School of Computing Science
New CS research strengthens data systems with advanced SQL verification tool
VeriEQL, a new tool developed by researchers in SFU’s School of Computing Science and collaborators at the University of Michigan, enhances the semantics equivalence verification of complex SQL queries, paving the way for more reliable and secure data-driven systems.
The tool can formally prove when two SQL queries are equivalent up to a given bound or automatically generate counterexamples when they are not. It also accurately models the integrity constraints found in real databases, such as primary keys, foreign keys, and check conditions, which are essential for maintaining data integrity in modern applications.
Using an innovative Satisfiability-Modulo-Theories (SMT) encoding, VeriEQL can reason about advanced SQL features that commonly appear in industry and academic settings, including ORDER BY, CASE WHEN, NULLs, aggregate functions, and common table expressions. This allows the tool to verify a much broader and more realistic class of queries than previously possible.
A major leap forward for database reliability
In a comprehensive evaluation, the team tested VeriEQL on more than 24,000 pairs of SQL queries drawn from prior research and LeetCode. The results were striking: VeriEQL successfully solved 77% of the benchmarks compared to less than 2% solved by the previous state-of-the-art equivalence checking tools.

WHAT YOU NEED TO DO
According to the article on VeriEQL, what percentage of the benchmarks did the tool successfully solve in the team's evaluation?

RECORD EXCERPTS
Simulation summary

As measured, YCd (Pm-3m) has a volume of 25.72 Å³/atom (diffraction). Calculations on the Y-Cd compound YCd in Pm-3m with optB88-vdW yield a cell volume per atom of 26.3 Å³ per atom.

With PBE+U, we obtain for NaLi2Cr6O12 (sodium lithium chromium oxide) in P-3 a cell parameter a of 9.057 Å and a c-axis lattice parameter of 2.961 Å.

Calculations on a sheet of Ta2CTe2 with DFT-PBE yield an E_vac − EF of 4.24 eV.

With PET-OMat-S (machine-learned potential), we obtain for NbMoN2 in P-3m1 a compression modulus of 320 GPa.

SOLVED PROBLEM
VeriEQL successfully solved 77% of the benchmarks.